___ DOCUMENT SECTION

By Stefanie Benjamin, University of Tennessee
When you hear the name Jack Daniel, whiskey probably comes to mind.
But what about the name Nathan “Uncle Nearest” Green?
In 2016, The New York Times published a story about the distiller’s “hidden ingredient” – “help from a slave.” In the article, the brand officially acknowledged that an enslaved man, Nearest Green, taught Jack Daniel how to make whiskey. Since then, scholars, researchers and journalists have descended upon Lynchburg, Tennessee, hoping to learn more about a man who, until then, had appeared as a mere appendage in the story of the country’s most popular whiskey brand.
As a scholar of tourism whose research involves highlighting marginalized populations and counternarratives, I followed these developments with keen interest.
In the fall of 2020, my critical sustainable tourism students created a short documentary, “Uncovering Nearest.” I wanted my students to learn more about Green, since so many voices and faces of enslaved Africans and Black Americans have been silenced or erased from American history textbooks and heritage tourism sites.
Black culinary innovation
Popular media, through shows like Netflix’s “High on the Hog: How African American Cuisine Transformed America,” have finally started to acknowledge the ways in which Black Americans have contributed to some of America’s most iconic dishes and spirits.
For example, James Hemings, Thomas Jefferson’s enslaved chef, traveled with Jefferson in 1784 to France, where he trained in French cooking at the highest culinary level. He ended up being instrumental in introducing legendary dishes like macaroni and cheese, ice cream and French fries to the United States.
James Hemings eventually trained his younger brother, Peter, to take his place. In the fall of 1813, Peter Hemings learned brewing, and it’s likely that he became the the first Black person in America to be professionally trained as a craft beer brewer.
Neither James nor Peter Hemings was a hobby chef or leisure brewer; this was their forced way of life. And the enslaved people who crafted new dishes didn’t set out to change American cuisine. They simply needed to make do with what little they had.
Enslaved cooks were responsible for introducing ingredients and the know-how of such complex and labor-intensive dishes as oyster stew, gumbo, jambalaya and fried fish. However, their voices, names and creations were routinely left out of cookbooks, where their white owners received the credit and the acclaim.

______

▸ WHAT THIS EXERCISE ASKS:
[a] Using only the text on Nearest Green and Black culinary innovation, decide whether each statement agrees with it, replying yes or no and quoting the deciding words: (i) The New York Times story about the distiller's "hidden ingredient" appeared in 2016. (ii) James Hemings went to France without Jefferson. (iii) Peter Hemings learned brewing in the fall of 1813.
[b] According to the text on Nearest Green and Black culinary innovation, what is the title of the short documentary created in the fall of 2020?

___ DATA LISTING

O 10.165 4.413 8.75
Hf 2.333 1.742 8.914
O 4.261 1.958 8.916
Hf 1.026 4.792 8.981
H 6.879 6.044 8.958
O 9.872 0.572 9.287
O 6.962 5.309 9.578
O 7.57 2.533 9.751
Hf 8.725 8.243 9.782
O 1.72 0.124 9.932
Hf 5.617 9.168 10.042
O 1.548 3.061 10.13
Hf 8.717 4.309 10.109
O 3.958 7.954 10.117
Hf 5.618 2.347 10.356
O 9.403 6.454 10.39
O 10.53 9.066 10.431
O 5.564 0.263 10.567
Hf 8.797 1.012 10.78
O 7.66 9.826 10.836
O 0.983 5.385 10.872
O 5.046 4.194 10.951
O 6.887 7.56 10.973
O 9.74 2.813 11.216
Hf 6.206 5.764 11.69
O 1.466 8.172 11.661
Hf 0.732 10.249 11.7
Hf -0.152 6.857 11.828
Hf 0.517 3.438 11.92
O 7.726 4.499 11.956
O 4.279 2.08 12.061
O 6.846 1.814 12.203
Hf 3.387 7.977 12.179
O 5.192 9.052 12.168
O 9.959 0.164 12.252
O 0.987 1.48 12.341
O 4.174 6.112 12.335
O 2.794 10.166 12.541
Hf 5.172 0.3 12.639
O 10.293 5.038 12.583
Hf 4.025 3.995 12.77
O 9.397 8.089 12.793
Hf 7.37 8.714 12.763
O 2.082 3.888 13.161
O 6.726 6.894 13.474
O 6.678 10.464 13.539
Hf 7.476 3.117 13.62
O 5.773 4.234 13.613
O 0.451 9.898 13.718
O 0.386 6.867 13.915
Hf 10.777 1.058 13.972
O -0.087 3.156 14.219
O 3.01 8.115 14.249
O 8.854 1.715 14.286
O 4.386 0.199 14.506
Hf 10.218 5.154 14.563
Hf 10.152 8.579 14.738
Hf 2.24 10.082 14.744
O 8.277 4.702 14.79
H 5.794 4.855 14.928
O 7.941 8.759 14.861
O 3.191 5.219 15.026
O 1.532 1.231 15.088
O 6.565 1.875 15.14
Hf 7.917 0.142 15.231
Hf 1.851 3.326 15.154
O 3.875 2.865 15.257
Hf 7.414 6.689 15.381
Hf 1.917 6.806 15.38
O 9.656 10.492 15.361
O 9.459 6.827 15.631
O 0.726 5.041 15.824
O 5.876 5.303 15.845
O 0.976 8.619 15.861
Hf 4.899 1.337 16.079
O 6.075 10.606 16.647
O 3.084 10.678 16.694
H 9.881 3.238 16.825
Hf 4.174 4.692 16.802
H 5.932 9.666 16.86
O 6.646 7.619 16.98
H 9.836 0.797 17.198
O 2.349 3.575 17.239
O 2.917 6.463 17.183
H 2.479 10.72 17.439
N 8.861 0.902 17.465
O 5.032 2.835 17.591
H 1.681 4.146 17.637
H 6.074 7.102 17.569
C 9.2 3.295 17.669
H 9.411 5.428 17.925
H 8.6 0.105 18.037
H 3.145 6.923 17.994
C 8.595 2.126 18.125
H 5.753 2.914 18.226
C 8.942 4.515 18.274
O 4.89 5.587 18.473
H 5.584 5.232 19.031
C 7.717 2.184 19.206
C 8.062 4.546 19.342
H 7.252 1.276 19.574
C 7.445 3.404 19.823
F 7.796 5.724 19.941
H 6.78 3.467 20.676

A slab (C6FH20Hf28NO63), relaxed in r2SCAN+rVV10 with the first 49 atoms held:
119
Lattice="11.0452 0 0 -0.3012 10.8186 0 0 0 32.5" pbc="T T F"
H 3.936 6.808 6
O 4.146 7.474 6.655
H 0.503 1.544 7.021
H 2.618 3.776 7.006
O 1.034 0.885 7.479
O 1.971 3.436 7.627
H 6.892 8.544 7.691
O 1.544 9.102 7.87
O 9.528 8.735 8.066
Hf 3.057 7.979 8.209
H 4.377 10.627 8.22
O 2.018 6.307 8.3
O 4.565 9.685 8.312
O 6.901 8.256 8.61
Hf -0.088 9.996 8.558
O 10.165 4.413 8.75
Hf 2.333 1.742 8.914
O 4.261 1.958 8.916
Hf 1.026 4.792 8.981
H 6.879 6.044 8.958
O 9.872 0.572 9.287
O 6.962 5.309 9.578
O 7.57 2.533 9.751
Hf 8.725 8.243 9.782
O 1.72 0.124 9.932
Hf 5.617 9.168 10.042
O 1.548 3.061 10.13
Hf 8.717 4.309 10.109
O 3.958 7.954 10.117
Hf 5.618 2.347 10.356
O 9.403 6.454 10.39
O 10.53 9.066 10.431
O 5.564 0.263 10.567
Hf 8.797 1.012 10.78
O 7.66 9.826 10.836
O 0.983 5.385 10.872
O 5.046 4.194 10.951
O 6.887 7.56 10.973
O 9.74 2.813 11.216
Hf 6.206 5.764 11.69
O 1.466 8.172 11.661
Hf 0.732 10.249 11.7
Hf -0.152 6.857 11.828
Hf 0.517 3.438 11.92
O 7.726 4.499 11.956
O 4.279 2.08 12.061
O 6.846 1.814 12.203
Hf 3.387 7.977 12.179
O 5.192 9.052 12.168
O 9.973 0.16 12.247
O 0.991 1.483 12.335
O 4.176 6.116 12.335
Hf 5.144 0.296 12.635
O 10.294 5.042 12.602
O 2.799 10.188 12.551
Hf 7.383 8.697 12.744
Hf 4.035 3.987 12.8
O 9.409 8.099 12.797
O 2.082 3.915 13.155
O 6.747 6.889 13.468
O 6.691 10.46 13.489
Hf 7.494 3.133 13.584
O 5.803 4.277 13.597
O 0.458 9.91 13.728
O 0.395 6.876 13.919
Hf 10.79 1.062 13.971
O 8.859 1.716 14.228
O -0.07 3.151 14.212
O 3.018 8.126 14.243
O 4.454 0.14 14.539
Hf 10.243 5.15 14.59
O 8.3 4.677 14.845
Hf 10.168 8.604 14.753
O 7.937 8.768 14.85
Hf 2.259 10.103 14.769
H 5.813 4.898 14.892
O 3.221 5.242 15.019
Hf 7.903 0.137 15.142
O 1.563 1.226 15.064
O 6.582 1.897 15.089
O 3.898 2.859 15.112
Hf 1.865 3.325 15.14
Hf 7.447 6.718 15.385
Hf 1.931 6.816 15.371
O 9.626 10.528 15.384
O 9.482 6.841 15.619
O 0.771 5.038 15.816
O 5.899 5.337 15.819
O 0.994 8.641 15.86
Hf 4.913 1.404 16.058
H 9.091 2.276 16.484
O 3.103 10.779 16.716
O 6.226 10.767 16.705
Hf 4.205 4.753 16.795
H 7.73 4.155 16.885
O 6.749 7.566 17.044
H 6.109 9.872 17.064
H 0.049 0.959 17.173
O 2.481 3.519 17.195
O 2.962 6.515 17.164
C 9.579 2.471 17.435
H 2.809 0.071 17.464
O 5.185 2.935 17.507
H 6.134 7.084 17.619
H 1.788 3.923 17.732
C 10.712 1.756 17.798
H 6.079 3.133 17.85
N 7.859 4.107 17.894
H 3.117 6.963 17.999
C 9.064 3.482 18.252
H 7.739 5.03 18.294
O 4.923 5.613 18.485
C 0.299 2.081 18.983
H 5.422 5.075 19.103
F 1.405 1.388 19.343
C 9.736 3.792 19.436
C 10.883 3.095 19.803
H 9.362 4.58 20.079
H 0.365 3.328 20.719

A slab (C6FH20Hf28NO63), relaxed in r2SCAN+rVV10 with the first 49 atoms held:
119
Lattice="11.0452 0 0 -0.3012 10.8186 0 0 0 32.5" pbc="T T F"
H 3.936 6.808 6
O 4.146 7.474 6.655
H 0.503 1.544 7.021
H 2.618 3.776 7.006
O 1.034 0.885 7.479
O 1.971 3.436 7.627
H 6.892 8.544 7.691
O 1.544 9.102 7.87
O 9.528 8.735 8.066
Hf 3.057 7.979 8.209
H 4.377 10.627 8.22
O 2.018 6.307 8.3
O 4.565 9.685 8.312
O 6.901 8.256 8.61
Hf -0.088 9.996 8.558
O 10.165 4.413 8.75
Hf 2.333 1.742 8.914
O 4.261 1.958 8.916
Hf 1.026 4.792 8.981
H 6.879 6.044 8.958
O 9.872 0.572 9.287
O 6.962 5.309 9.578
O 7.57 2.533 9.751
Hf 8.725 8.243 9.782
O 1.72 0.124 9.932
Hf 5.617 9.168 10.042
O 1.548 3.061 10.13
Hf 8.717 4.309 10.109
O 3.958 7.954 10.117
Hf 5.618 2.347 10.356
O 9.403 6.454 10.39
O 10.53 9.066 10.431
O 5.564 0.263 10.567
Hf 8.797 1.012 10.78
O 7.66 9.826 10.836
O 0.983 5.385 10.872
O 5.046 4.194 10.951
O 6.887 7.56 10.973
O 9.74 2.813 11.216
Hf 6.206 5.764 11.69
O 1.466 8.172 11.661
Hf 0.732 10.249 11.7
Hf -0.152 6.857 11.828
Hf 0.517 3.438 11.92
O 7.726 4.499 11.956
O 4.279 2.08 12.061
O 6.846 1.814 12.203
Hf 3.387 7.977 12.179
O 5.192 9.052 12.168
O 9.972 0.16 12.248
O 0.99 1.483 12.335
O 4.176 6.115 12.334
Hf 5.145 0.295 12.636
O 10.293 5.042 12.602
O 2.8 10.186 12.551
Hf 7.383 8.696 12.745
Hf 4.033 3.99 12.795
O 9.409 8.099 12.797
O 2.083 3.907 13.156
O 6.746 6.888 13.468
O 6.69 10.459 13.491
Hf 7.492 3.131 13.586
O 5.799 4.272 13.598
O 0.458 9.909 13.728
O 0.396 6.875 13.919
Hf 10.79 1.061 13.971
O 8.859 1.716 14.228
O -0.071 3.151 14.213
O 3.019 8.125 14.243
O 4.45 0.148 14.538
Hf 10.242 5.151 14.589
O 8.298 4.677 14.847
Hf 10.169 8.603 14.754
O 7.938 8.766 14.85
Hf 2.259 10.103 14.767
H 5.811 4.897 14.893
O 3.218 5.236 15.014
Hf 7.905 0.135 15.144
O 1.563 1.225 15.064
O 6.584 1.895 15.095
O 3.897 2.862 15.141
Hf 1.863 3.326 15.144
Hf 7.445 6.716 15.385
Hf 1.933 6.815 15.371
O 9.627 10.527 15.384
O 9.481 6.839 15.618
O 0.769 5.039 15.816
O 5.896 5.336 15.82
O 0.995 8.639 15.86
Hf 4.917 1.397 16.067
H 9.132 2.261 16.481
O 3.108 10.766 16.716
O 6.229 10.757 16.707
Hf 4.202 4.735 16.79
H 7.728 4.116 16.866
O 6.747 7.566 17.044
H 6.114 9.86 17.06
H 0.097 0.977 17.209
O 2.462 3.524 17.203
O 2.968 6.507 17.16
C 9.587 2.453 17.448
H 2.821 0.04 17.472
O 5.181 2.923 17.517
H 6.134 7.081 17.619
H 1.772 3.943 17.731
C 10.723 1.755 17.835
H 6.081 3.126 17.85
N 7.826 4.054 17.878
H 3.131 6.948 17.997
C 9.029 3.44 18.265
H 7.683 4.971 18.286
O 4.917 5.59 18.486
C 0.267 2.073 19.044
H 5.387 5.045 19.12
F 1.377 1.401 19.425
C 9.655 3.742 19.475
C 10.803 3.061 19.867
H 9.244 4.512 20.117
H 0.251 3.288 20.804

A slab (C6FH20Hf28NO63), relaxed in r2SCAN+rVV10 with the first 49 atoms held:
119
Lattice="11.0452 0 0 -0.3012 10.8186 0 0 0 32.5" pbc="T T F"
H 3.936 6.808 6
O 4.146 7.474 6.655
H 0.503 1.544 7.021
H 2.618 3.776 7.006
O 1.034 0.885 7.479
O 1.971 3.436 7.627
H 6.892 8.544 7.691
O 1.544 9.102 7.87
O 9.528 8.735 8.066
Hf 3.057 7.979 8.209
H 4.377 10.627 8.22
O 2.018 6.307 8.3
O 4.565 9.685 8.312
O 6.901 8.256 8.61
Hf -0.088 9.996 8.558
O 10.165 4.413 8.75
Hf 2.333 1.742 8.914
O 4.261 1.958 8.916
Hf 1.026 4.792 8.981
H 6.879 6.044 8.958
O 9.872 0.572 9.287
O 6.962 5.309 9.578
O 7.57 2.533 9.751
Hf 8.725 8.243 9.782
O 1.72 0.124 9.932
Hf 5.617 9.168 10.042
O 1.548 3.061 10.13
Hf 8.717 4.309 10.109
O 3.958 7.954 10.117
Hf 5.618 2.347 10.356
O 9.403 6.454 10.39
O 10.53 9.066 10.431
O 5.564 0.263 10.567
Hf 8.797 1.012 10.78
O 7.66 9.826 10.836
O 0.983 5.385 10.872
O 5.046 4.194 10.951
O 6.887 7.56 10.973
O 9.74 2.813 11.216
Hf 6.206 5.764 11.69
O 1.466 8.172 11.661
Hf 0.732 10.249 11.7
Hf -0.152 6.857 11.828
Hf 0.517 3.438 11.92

______

▸ TASK RESULTS:
[a]
(i) Yes: "In 2016, The New York Times published a story"
(ii) No: "traveled with Jefferson in 1784 to France"
(iii) Yes: "In the fall of 1813, Peter Hemings learned brewing"

[b] "Uncovering Nearest"